* [Goal of the exercise] In the data that follows, find the line with "PuZnF₅ (C2/c) /"; transcribe it, every later line up to the one with "AgPd₉Mn₂ (P4/mmm) /", and that line as well, exactly and with no others.

*** Extracted records Section Begins ***

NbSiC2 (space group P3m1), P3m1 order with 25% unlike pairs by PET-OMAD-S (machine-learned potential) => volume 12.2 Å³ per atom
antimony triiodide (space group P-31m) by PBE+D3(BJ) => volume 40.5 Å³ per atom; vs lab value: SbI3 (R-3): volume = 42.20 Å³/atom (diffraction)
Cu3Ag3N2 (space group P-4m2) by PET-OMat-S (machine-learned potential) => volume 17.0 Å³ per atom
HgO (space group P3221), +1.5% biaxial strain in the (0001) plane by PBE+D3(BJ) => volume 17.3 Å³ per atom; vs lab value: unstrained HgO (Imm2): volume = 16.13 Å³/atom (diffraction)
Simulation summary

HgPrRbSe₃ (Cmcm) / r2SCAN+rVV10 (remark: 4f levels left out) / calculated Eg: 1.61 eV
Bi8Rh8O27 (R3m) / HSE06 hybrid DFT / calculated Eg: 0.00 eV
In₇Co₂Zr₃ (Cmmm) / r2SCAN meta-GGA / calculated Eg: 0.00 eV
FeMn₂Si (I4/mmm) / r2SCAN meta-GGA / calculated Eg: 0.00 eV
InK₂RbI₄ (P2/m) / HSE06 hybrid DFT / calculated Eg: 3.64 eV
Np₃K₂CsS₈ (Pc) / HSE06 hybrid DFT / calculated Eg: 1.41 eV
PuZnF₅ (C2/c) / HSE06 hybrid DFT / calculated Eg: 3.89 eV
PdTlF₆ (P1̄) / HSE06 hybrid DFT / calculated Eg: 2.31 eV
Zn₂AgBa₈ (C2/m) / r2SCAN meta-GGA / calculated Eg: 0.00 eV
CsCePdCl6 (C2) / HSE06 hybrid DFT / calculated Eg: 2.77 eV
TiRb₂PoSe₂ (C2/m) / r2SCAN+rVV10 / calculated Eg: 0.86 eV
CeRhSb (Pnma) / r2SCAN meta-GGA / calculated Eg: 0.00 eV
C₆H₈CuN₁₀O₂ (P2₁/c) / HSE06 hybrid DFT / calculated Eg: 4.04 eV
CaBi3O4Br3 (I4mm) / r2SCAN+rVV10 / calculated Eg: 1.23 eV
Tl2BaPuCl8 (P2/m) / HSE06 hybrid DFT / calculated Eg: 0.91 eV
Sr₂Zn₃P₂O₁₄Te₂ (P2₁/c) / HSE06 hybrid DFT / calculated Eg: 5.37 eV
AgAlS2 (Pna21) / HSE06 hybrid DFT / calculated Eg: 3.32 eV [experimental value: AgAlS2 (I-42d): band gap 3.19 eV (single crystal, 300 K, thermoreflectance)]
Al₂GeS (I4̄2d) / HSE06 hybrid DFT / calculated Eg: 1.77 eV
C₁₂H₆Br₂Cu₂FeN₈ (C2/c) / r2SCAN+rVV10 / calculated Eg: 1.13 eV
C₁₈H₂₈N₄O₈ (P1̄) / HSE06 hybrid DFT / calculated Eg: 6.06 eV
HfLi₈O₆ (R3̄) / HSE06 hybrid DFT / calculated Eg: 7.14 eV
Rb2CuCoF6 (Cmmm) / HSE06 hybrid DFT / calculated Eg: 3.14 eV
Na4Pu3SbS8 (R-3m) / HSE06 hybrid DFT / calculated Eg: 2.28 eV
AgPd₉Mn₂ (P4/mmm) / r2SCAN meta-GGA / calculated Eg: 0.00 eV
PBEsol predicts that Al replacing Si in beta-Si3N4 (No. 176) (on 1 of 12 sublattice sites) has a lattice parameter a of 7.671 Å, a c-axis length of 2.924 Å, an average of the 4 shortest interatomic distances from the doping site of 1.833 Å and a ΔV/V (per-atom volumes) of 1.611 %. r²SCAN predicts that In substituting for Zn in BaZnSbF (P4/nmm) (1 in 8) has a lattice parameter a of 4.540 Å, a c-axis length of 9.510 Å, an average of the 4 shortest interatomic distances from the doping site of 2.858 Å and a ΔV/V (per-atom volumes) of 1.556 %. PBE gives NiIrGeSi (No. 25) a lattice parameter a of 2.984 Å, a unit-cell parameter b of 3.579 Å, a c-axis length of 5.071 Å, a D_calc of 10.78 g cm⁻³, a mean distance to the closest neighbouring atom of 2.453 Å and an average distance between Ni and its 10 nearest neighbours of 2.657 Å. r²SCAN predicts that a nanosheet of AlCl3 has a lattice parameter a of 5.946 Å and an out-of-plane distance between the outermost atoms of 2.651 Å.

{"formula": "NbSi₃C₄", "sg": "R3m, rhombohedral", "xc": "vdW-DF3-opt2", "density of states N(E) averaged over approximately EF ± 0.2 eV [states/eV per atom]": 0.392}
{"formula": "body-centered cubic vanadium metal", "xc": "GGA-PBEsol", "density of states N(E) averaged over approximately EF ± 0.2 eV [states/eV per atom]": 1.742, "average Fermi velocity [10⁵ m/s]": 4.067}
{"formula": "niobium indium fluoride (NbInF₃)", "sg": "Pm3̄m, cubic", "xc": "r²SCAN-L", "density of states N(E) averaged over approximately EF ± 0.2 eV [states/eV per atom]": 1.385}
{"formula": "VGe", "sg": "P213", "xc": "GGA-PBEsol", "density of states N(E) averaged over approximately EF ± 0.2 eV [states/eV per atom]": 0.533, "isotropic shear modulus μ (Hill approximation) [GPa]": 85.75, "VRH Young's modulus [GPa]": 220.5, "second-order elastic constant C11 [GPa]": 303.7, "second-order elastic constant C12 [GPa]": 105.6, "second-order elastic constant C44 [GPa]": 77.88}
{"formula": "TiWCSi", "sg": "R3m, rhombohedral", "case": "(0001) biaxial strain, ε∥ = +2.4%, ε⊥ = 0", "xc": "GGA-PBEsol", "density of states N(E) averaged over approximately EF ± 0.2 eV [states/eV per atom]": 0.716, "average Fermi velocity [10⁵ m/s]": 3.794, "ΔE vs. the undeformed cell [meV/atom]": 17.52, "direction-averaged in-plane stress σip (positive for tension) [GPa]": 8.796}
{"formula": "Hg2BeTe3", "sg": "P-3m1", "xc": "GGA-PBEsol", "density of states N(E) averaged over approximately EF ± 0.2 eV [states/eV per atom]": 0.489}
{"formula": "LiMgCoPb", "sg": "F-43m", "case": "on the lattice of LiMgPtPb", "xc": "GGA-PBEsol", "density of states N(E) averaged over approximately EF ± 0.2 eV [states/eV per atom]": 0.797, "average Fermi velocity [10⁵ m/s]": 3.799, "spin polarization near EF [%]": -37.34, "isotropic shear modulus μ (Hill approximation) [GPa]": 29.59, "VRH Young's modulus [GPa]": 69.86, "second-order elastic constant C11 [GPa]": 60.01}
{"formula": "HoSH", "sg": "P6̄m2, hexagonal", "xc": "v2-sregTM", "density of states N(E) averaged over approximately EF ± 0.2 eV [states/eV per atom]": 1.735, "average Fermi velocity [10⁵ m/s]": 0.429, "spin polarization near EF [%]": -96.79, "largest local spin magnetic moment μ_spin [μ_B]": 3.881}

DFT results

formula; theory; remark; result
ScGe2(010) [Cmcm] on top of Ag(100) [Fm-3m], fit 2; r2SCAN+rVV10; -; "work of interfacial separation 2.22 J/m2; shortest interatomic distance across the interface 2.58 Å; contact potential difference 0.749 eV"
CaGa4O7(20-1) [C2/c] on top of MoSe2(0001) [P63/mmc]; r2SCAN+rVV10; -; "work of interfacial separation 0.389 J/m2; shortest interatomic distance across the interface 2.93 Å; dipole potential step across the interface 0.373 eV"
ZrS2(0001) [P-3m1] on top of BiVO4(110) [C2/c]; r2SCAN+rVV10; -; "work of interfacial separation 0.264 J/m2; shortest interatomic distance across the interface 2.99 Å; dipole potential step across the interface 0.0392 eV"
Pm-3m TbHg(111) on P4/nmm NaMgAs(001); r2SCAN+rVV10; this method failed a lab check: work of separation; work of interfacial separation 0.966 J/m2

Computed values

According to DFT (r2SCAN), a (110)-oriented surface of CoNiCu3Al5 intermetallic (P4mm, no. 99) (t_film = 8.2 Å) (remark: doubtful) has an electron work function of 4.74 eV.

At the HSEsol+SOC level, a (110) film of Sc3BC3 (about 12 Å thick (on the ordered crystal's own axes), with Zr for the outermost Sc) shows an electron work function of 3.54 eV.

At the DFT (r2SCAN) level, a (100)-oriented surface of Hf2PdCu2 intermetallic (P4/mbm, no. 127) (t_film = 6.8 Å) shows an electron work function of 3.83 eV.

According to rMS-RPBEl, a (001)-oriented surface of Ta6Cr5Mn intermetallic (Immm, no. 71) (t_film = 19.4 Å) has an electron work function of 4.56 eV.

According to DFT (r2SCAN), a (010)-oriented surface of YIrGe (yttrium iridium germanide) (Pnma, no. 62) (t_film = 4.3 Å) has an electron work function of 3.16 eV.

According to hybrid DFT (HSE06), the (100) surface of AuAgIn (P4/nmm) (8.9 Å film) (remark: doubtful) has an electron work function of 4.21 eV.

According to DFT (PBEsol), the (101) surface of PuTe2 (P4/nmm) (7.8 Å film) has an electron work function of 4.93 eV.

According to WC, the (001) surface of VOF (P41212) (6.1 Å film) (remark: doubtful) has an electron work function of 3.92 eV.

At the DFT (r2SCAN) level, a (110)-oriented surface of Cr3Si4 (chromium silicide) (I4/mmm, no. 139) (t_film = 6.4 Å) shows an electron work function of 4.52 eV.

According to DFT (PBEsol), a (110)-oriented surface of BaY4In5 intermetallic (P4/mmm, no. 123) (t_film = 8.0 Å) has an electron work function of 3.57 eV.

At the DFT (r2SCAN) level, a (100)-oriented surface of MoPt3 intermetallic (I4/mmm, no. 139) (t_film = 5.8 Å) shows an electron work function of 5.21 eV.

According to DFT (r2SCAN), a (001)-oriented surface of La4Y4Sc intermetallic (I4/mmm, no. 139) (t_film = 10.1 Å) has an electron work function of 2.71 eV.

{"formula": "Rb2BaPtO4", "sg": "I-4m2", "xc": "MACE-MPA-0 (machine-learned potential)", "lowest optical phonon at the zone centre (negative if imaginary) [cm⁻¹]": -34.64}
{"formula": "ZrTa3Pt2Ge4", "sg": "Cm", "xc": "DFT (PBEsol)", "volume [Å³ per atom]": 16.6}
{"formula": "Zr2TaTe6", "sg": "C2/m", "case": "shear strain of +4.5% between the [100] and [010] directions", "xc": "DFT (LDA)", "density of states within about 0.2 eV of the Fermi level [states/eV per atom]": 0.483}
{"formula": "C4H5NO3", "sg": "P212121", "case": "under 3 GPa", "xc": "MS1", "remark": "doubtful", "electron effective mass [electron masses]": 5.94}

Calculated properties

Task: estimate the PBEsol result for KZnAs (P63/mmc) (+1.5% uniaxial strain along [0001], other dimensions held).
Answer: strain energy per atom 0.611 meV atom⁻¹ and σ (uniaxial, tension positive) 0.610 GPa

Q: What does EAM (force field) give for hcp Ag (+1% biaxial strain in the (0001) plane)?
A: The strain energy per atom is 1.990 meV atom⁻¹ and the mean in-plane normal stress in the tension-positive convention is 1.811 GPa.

*** Extracted records Section Ends ***

* [Exercise result]
PuZnF₅ (C2/c) / HSE06 hybrid DFT / calculated Eg: 3.89 eV
PdTlF₆ (P1̄) / HSE06 hybrid DFT / calculated Eg: 2.31 eV
Zn₂AgBa₈ (C2/m) / r2SCAN meta-GGA / calculated Eg: 0.00 eV
CsCePdCl6 (C2) / HSE06 hybrid DFT / calculated Eg: 2.77 eV
TiRb₂PoSe₂ (C2/m) / r2SCAN+rVV10 / calculated Eg: 0.86 eV
CeRhSb (Pnma) / r2SCAN meta-GGA / calculated Eg: 0.00 eV
C₆H₈CuN₁₀O₂ (P2₁/c) / HSE06 hybrid DFT / calculated Eg: 4.04 eV
CaBi3O4Br3 (I4mm) / r2SCAN+rVV10 / calculated Eg: 1.23 eV
Tl2BaPuCl8 (P2/m) / HSE06 hybrid DFT / calculated Eg: 0.91 eV
Sr₂Zn₃P₂O₁₄Te₂ (P2₁/c) / HSE06 hybrid DFT / calculated Eg: 5.37 eV
AgAlS2 (Pna21) / HSE06 hybrid DFT / calculated Eg: 3.32 eV [experimental value: AgAlS2 (I-42d): band gap 3.19 eV (single crystal, 300 K, thermoreflectance)]
Al₂GeS (I4̄2d) / HSE06 hybrid DFT / calculated Eg: 1.77 eV
C₁₂H₆Br₂Cu₂FeN₈ (C2/c) / r2SCAN+rVV10 / calculated Eg: 1.13 eV
C₁₈H₂₈N₄O₈ (P1̄) / HSE06 hybrid DFT / calculated Eg: 6.06 eV
HfLi₈O₆ (R3̄) / HSE06 hybrid DFT / calculated Eg: 7.14 eV
Rb2CuCoF6 (Cmmm) / HSE06 hybrid DFT / calculated Eg: 3.14 eV
Na4Pu3SbS8 (R-3m) / HSE06 hybrid DFT / calculated Eg: 2.28 eV
AgPd₉Mn₂ (P4/mmm) / r2SCAN meta-GGA / calculated Eg: 0.00 eV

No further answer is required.